This morning, Elian said we were going to have a “mindfulness meditation,” which meant spending time picking flowers and cotton balls to calm our minds. She walked me down a path, then showed me where I had to bushwhack to find the good ones. It was definitely my favorite part of this job and I always stretched it out as much as I could.
After I had come back from picking cotton balls, I walked in on Frank talking shit about me to Chip.
When he saw me, he barked, “There were two full trays of cups that weren’t washed because of you! Get on top of it!”
He didn’t even look into my eyes when he spoke the words. I forgot to breathe. I was deeply triggered because I knew I made sure every dish was washed before I went to bed as it gave me OCD knowing there would be one unclean utensil. Maybe there were dirty dishes from today, however I was scheduled to work in housekeeping so I wasn’t paying attention to what was going on in the kitchen. I felt if I wasn’t doing the job I was scheduled to do it might mean me getting yelled at by the chefs. I didn’t even get a chance to say anything since he stormed off.

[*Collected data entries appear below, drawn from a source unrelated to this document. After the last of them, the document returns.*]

Simulation summary

Compound	Space group	System	Functional	Remark	Result	expt.
In2Ga3P5	C2	neutral P interstitial, 30-atom cell	r²SCANh	doubtful	theoretical largest eigenvalue gap in the neighborhood of the Fermi level 0.940 eV	Ga0.6In0.4P (alloy, F-43m): band gap = 1.85 eV (approximate; 30-35 nm film made by In ion implantation of GaP(111) and annealing)
Ti₂W₃	R-3m, no. 166	(0001)-oriented surface, d_slab = 13.7 Å	GGA-PBEsol	-	electronic density of states near the Fermi level (within about 0.2 eV) 1.144 states/eV per atom	-
ScBi₃S₆	P2₁/m, no. 11	(010)-oriented surface, d_slab = 7.7 Å	optPBE-vdW	-	valence band maximum below the vacuum level 5.69 eV	-
MgY₃Pd₂CuAl₂	Amm2, no. 38	-	GGA-PBEsol	-	average volume per atom 19.6 A^3/atom	-
Hf₂RuAu₆	C2/m, no. 12	(001)-oriented surface, d_slab = 18.5 Å	GGA-PBEsol	-	electronic density of states near the Fermi level (within about 0.2 eV) 0.358 states/eV per atom	-
Y₃Ru₂Ni	P4/mmm, no. 123	(110)-oriented surface, d_slab = 9.5 Å	r²SCAN	-	electronic density of states near the Fermi level (within about 0.2 eV) 0.826 states/eV per atom	-
ZnGa2Se4	P-42m	-	HSE	-	lattice parameter a 5.474 Å; unit cell dimension c 5.668 Å	-
TaPt₂	Immm, no. 71	neutral H interstitial (Hᵢ), Ta-rich limit, 27-atom supercell	WC	doubtful: it includes the strain energy of another functional's geometry	ΔE_f 0.29 eV	-
GaAl3InBP6	Cm	-	r²SCAN	-	electron effective mass 0.36 m0	-
SnSi₂GeSe₈	C2, no. 5	-	r²SCAN	-	polycrystalline shear modulus in the Voigt-Reuss-Hill approximation 13.14 GPa; Hill-averaged Young's modulus 32.40 GPa; SnGe₃Se₈–SnSi₃Se₈ mixing energy (C2 endmembers as reference) -5.357 meV/atom; Poisson's ratio ν_H in the Hill approximation 0.232; longitudinal acoustic velocity (polycrystalline average) 2.971 km/s; isotropic aggregate V_S 1.754 km/s	-
GaSb	P42/mnm	(001) surface, 8.7 Å film	LDA	-	valence band maximum below the vacuum level 5.06 eV	GaSb (F-43m): ionisation energy = 4.71 eV (photothreshold)
InGa₃TeSe₃	Cm, no. 8	nanosheet, 2-layer slab	LDA	-	theoretical bandgap 0.75 eV	-
Yb₄Ni₈Sn₃Pb	P4/mmm, no. 123	-	GGA-PBEsol	-	average volume per atom 16.7 A^3/atom	-
CoPt₂Ni	Pmm2, no. 25	(110)-oriented surface, d_slab = 4.3 Å	r²SCAN+rVV10	-	work function φ 5.40 eV	-
LaAg₂Al₂	I4/mmm, no. 139	(100)-oriented surface, d_slab = 4.5 Å	SOGGA	-	work function φ 3.83 eV	-
β-Ge₃N₄	P6₃/m, no. 176	Ag dopant on a Ge site (Ag_{Ge}), x_Ag = 16.7%	r²SCAN	-	unit cell dimension c 3.090 Å; average distance from the dopant site to its 4 nearest neighbors 2.069 Å; volumetric strain based on volume per atom 0.779 %	-
CsCdCl2Br	P4/mmm	neutral Cs vacancy, 40-atom cell	r²SCAN	-	mean outward displacement of first-shell atoms from the defect site 0.086 Å; maximum host-atom displacement 0.160 Å	-
Mg3YLu2Ir2Au	Amm2	-	r²SCAN	-	formation enthalpy -0.75 eV per atom	-
ZnIn2Se3S	Cm	-	HSE	-	theoretical bandgap 1.92 eV	-
ScHfIrPd	F-43m, no. 216	(110)-oriented surface, d_slab = 11.5 Å	r²SCAN	-	work function φ 3.87 eV	-
RbSnCl₃	R-3, no. 148	Tl dopant on a Sn site (Tl_{Sn}), x_Tl = 12.5%	r²SCAN	-	theoretical largest eigenvalue gap in the neighborhood of the Fermi level 3.712 eV; theoretical energy gap between occupied and unoccupied states 0.017 eV	-
TaAlSi	P3₂12, no. 153	(0001)-oriented surface, d_slab = 6.7 Å	r²SCAN	-	average nearest-neighbor distance ⟨d_NN⟩ 2.615 Å; distance between the top and bottom atomic planes of the slab 4.488 Å; shortest interatomic distance d_min 2.574 Å	-
GeGa₄Se₇	Pc, no. 7	Cl dopant on a Se site (Cl_{Se}) (site 2 of 7), 1/28 substitution	r²SCAN+D3(BJ)	doubtful: it includes the strain energy of another functional's geometry	ΔE_sub 1.11 eV	-
HfPd₅In₄	P4/mmm, no. 123	-	GGA-PBEsol	-	electronic density of states near the Fermi level (within about 0.2 eV) 0.361 states/eV per atom	-
Cr9Li2Si16	P1	close pair	LDA	doubtful: the moment doesn't fit the electron count, so bands are partly filled on this k-mesh	net spin magnetic moment per cell 2.405 μB; largest local spin magnetic moment μ_spin 0.476 μB	-
ZrTi₅C₆	P-3m1, no. 164	-	TASK	-	electronic density of states near the Fermi level (within about 0.4 eV) 0.124 states/eV per atom	-
CsZnInP2	C2/m	(100) surface, 13.3 Å film	LDA	-	theoretical bandgap 0.63 eV	-
antifluorite Rb₂O	-	(110)-oriented surface, d_slab = 19.0 Å	optB86b-vdW	-	theoretical bandgap 0.67 eV	-
Zr₄InGeN₂	P-6m2, no. 187	(11-20)-oriented surface, d_slab = 8.1 Å	r²SCAN	-	work function φ 3.24 eV	-
Ca₃Pt₃Cu	Cmcm, no. 63	Au dopant on a Cu site (Au_{Cu}), 1/6 substitution	r²SCAN	-	lattice parameter a 4.275 Å; lattice parameter b 10.19 Å; unit cell dimension c 13.79 Å; average distance from the dopant site to its 4 nearest neighbors 2.697 Å; volumetric strain based on volume per atom 0.741 %	-
RbCl2	I4/mmm	Se substituting for Cl (6-fold site), 1 in 20	LDA	doubtful: it includes the strain energy of another functional's geometry	ΔE_sub 2.70 eV	-
MgIrRhAl	F-43m, no. 216	neutral vacant Al site (Va_{Al}), 32-atom cell, chemical potentials of the pure elements	r²SCAN+D3(BJ)	-	ΔE_f 5.71 eV	-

I don’t know, it’s actually getting really hard for me. I ended up crying in the bathroom during my shift again. Lately I’ve really been in this stagnant kine energy, convinced that everyone hates me. I feel like McKenna is the only one who truly appreciates my presence along with the owners.
And so I did what I do best. I ran upstairs, grabbed my notebook, put on music and hid. I said hi to Rosa. She got up abruptly and left the room without having said a word. She’s been giving us the silent treatment for God knows what. I feel like I can’t retreat any further.
Is this the trade-off? Having what feels like an awesome job but having to deal with coworkers who seem to hate me?